The White House declined to confirm Netanyahu has yet to be invited. A State Department spokesperson referred Reuters to the Israeli government for information about the prime minister's travel plans. Israel's embassy in Washington declined to comment.
"The message they clearly want to send is: If you pursue objectionable policies, there's no entitlement to the Oval Office sit-down," said David Makovsky, a former senior adviser to the Special Envoy for Israeli-Palestinian Negotiations, now at the Washington Institute for Near East Policy.
Since the start of the year, demonstrators have filled Israel's streets to protest the government's plan to curb the power of the Supreme Court, which critics say removes a check on the governing coalition.
Amid escalating violence in Judea and Samaria, the right-wing government's action authorizing settlements and inflammatory comments from Finance Minister Bezalel Smotrich have drawn criticism from US officials, including from Defense Secretary Lloyd Austin during a visit to Israel last week.
Nevertheless, US-Israeli ties remain close. The United States has long been Israel's main benefactor, sending more than $3 billion each year in military assistance.
President Joe Biden has known Netanyahu for decades, the two have spoken by phone, and senior officials in both countries have made visits since Netanyahu's government was formed in December, despite Israel's spiraling political crisis.
The Biden administration prefers quiet conversations over public criticism, a senior State Department official said, especially when it comes to the crisis over a proposed Israeli judicial reform.
"Anything that we would say on the specific proposals has the potential to be deeply counterproductive," the official said, adding the goal was to encourage Israel's leaders to build consensus over the reforms, rather than to be prescriptive on what the outcome should be.
Biden, a Democrat who describes himself as a Zionist, says US support for Israel is "ironclad."

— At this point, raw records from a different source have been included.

Machine-learning estimates, not calculations

With surrogate r2SCAN+rVV10, we obtain for the hexagonal Hf5Ge3(10-11)/rhombohedral RbTmS2(10-14) interface (remark: this method failed a lab check: work of separation) a work of separation of 1.64 J/m².
Calculations on R-3m Pt2Te3(0001) on C2/m Nb6C5(110) with surrogate r2SCAN+rVV10 yield a work of separation of 1.7 J/m².
With surrogate r2SCAN+rVV10, we obtain for I41/amd ThCl4(101) on P42/mnm MgH2(101) a work of separation of 0.38 J/m².
Calculations on I41/amd YSi2(101) on Pm-3m PrMg(110) with surrogate r2SCAN+rVV10 yield a work of separation of 2.19 J/m².
With surrogate r2SCAN+rVV10, we obtain for the rhombohedral antimony telluride (0001)/trigonal hafnium diselenide (0001) interface a work of separation of 0.24 J/m².
With surrogate r2SCAN+rVV10, we obtain for the orthorhombic palladium monosilicide (111)/rhombohedral RbDyO2(10-11) interface (remark: this method failed a lab check: work of separation) a work of separation of 1.57 J/m².
With surrogate r2SCAN+rVV10, we obtain for the hexagonal NdGa2(10-12)/tetragonal tin monoxide (001) interface (remark: this method failed a lab check: work of separation) a work of separation of 0.95 J/m².
Calculations on P-3m1 CaZn2P2(10-11) on Fd-3m Ge(100) with surrogate r2SCAN+rVV10 yield a work of separation of 0.85 J/m².
With surrogate r2SCAN+rVV10, we obtain for the tetragonal neodymium oxybromide (001)/tetragonal bismuth oxyselenide (112) interface a work of separation of 0.26 J/m².
With surrogate r2SCAN+rVV10, we obtain for I4/mmm Pt2Si(112) on Pm-3m RuAl(100) a work of separation of 4.07 J/m².
Calculations on P63/mmc Hf(0001) on Fd-3m SrPd2(111) with surrogate r2SCAN+rVV10 yield a work of separation of 2.63 J/m².
With surrogate r2SCAN+rVV10, we obtain for the orthorhombic iridium monosilicide (011)/trigonal magnesium iodide (0001) interface (remark: this method failed a lab check: work of separation) a work of separation of 0.32 J/m².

Rough figures, taken from calculations and perturbed at random.

The approximate HSE06 value of the metastable (-1/0) thermodynamic transition level below the conduction band edge for a nearest-neighbor O(N)–O(N) pair in w-aluminium nitride is 0.3 eV.
Result for sulfur sitting on arsenic or phosphorus sites where the In0.5Ga0.5As layer meets the underlying InP(001) (1.43×10¹⁴ per cm²), approximate HSE06 level, bulk-to-interface segregation energy ΔE_seg (In0.5Ga0.5As bulk reference): about 0.0 eV.
With the approximate r2SCAN+rVV10 functional, the ideal work of separation for a film of Cu3NbSe4 (100) on LaSF (001) works out to about 1.2 J m-2.
Within the approximate HSE06 approximation, the metastable (-1/0) thermodynamic transition level above the valence band edge for a vacancy of Zn next to interstitial H in zinc-blende ZnS (F-43m) takes the value 0.21 eV.
With exchange and correlation described by approximate HSE06, the binding energy for Va(Si)⁻² + O(i)⁰ -> (Va(Si)–O(i))⁻² (energy cost of separating the pair) for a nearest-neighbor O(i)–Va(Si) pair in β-trisilicon tetranitride (remark: v_Si–O_i(-2) can rearrange into a lower defect; v_Si–O_i can rearrange into a lower defect; v_Si can rearrange into a lower defect) is 1.72 eV.
What does approximate HSE06 + SOC give for the ΔE_v (first layer relative to the second layer) of InAs/AlGaSb (37.5% Al), strained to GaSb (001)? about -0.33 eV.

"Biden's own personal instincts are such that it's very difficult for him to want to adopt an extremely tough posture toward Israel," Dennis Ross, a veteran US Middle East peace negotiator now with the Washington Institute for Near East Policy. "He would prefer to have the Middle East in a box so he can focus only on Russia, Ukraine, and China. Unfortunately, the Middle East has a way of imposing itself, unless we initiate enough to try to manage the environment."